WORK REQUEST
Print every line of the listing below, starting with the line that holds "WNbS2Se2 in P3m1, #156;" and going on through the line that holds "post-perovskite Ga2O3; GGA-PBE;", both included, and print nothing else.

DATA EXTRACTS
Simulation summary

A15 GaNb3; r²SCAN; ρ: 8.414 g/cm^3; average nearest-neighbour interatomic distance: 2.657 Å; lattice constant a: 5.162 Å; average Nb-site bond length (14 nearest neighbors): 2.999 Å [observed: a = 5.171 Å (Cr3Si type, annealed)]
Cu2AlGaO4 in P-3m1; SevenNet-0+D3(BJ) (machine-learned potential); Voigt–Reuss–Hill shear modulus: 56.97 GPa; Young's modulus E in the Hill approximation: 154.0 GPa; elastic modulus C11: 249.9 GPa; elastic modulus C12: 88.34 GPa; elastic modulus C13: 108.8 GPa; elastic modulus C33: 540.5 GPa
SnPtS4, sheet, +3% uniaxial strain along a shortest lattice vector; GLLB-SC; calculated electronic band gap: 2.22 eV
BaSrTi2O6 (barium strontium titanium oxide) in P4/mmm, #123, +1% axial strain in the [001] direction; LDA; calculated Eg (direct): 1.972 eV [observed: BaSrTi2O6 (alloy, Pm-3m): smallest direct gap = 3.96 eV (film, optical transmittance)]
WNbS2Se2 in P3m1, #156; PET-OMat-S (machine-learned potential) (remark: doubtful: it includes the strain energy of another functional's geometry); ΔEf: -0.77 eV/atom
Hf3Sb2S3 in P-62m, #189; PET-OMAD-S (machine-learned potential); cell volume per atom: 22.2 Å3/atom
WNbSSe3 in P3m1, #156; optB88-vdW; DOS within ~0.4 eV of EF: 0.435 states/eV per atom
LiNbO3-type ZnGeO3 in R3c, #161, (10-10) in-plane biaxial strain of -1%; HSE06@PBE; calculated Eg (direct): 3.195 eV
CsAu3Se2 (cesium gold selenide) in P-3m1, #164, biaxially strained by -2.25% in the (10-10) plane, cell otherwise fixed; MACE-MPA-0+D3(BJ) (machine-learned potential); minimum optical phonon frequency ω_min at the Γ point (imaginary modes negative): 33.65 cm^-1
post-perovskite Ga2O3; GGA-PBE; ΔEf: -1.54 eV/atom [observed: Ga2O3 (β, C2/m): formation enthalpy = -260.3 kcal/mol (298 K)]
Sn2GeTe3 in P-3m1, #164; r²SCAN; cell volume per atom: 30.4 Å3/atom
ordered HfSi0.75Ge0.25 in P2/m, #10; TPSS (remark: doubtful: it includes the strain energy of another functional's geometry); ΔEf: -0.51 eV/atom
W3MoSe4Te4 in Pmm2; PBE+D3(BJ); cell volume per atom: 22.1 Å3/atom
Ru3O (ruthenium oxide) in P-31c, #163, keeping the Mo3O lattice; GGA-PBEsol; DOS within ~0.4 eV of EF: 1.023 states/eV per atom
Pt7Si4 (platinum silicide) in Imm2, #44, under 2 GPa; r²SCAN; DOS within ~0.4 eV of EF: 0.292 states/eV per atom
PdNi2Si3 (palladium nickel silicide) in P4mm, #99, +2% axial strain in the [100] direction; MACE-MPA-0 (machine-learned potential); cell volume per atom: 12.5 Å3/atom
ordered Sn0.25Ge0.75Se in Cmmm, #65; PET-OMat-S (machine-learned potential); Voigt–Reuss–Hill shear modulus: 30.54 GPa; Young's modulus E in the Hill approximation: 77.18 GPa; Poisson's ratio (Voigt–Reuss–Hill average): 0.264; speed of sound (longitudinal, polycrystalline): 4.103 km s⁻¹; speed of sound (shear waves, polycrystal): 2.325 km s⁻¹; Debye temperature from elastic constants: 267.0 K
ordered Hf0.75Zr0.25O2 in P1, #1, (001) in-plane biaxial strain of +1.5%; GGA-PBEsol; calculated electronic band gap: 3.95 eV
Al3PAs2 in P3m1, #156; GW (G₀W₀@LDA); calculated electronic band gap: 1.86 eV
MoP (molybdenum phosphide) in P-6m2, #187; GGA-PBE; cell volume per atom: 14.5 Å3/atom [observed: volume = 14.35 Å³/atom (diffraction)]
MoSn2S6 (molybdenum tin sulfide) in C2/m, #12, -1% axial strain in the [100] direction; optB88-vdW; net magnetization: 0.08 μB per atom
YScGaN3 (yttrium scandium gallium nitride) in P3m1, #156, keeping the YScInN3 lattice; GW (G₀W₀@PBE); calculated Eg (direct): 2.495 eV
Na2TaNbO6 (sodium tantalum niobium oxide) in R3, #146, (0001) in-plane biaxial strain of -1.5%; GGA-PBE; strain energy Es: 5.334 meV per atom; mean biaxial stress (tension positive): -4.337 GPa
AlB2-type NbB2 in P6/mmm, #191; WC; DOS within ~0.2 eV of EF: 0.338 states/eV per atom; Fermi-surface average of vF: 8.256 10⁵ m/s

==

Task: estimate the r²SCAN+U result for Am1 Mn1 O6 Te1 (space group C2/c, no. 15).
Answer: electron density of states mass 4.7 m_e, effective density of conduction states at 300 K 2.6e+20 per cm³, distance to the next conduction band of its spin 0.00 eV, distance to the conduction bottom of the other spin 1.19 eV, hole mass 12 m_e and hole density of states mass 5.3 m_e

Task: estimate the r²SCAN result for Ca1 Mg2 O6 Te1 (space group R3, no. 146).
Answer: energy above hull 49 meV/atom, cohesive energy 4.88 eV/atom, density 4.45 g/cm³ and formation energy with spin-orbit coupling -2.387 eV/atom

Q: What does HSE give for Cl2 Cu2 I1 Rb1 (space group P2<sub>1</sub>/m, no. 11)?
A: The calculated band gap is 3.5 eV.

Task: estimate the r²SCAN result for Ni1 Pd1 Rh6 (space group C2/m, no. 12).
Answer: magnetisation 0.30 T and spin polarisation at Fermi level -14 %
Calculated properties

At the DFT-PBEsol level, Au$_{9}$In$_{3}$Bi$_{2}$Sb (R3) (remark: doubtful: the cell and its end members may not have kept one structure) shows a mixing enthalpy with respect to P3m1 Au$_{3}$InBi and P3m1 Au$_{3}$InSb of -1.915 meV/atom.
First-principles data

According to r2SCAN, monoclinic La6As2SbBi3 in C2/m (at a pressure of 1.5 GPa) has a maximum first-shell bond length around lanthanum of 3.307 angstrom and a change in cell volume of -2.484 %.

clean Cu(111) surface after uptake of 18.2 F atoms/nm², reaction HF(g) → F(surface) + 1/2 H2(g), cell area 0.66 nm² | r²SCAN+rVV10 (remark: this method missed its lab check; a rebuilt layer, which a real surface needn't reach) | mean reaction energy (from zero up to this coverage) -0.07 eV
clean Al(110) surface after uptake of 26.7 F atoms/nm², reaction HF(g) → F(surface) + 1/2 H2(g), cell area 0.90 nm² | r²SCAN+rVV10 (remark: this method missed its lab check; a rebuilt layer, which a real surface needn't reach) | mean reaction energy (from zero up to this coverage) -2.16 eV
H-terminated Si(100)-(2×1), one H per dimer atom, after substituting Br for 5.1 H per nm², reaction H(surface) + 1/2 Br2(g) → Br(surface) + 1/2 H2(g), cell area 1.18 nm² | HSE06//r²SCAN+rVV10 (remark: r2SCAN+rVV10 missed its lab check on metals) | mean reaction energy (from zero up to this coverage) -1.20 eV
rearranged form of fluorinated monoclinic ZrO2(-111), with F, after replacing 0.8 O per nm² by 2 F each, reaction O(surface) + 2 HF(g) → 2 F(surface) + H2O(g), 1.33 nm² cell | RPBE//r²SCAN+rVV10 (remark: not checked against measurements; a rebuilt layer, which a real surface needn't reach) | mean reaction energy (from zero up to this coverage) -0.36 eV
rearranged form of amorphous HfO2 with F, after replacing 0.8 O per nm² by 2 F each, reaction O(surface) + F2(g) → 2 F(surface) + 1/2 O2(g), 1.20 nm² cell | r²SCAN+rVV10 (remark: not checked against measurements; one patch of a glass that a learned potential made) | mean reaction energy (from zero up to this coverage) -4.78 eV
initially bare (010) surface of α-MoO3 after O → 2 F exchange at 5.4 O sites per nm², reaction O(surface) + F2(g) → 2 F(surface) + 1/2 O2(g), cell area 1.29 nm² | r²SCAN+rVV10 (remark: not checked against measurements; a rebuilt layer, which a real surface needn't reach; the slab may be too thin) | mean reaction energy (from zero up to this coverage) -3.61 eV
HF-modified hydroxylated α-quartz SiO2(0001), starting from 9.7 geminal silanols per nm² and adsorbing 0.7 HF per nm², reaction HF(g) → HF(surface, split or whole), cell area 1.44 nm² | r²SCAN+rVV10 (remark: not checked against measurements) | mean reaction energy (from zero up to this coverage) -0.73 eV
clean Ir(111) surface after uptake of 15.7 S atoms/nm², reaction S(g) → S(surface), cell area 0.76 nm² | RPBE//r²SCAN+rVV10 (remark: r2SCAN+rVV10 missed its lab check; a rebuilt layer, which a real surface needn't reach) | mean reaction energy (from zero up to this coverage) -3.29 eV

* * *

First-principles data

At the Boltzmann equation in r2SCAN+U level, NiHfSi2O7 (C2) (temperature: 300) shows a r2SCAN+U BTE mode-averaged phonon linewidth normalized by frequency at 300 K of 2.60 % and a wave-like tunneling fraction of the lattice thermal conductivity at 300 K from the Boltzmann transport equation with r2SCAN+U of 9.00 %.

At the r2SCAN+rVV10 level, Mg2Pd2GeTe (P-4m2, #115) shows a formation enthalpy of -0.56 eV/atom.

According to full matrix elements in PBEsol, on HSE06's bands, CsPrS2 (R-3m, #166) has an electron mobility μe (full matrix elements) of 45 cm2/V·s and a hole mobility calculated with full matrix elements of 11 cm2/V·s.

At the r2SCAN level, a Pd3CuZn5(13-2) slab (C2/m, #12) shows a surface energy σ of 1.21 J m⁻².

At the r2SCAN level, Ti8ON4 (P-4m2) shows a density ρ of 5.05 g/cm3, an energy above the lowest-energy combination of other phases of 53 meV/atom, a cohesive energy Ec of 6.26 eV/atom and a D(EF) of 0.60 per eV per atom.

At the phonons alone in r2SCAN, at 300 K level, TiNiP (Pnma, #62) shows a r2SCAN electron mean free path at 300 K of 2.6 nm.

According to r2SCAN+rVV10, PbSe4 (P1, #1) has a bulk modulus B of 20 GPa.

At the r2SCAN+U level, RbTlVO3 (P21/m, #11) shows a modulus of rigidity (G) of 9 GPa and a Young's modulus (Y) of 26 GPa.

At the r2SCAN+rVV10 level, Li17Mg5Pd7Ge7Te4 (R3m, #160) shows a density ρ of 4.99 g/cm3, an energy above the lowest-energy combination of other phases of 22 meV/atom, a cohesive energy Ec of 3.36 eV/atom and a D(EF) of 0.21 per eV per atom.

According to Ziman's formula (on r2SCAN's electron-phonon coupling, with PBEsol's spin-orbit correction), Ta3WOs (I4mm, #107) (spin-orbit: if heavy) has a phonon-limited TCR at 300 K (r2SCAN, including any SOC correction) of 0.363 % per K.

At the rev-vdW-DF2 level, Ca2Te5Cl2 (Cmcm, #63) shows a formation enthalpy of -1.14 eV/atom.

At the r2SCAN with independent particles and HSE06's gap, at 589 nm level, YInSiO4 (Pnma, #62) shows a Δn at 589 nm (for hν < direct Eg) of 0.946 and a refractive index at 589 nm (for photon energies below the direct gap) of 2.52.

RESULT
WNbS2Se2 in P3m1, #156; PET-OMat-S (machine-learned potential) (remark: doubtful: it includes the strain energy of another functional's geometry); ΔEf: -0.77 eV/atom
Hf3Sb2S3 in P-62m, #189; PET-OMAD-S (machine-learned potential); cell volume per atom: 22.2 Å3/atom
WNbSSe3 in P3m1, #156; optB88-vdW; DOS within ~0.4 eV of EF: 0.435 states/eV per atom
LiNbO3-type ZnGeO3 in R3c, #161, (10-10) in-plane biaxial strain of -1%; HSE06@PBE; calculated Eg (direct): 3.195 eV
CsAu3Se2 (cesium gold selenide) in P-3m1, #164, biaxially strained by -2.25% in the (10-10) plane, cell otherwise fixed; MACE-MPA-0+D3(BJ) (machine-learned potential); minimum optical phonon frequency ω_min at the Γ point (imaginary modes negative): 33.65 cm^-1
post-perovskite Ga2O3; GGA-PBE; ΔEf: -1.54 eV/atom [observed: Ga2O3 (β, C2/m): formation enthalpy = -260.3 kcal/mol (298 K)]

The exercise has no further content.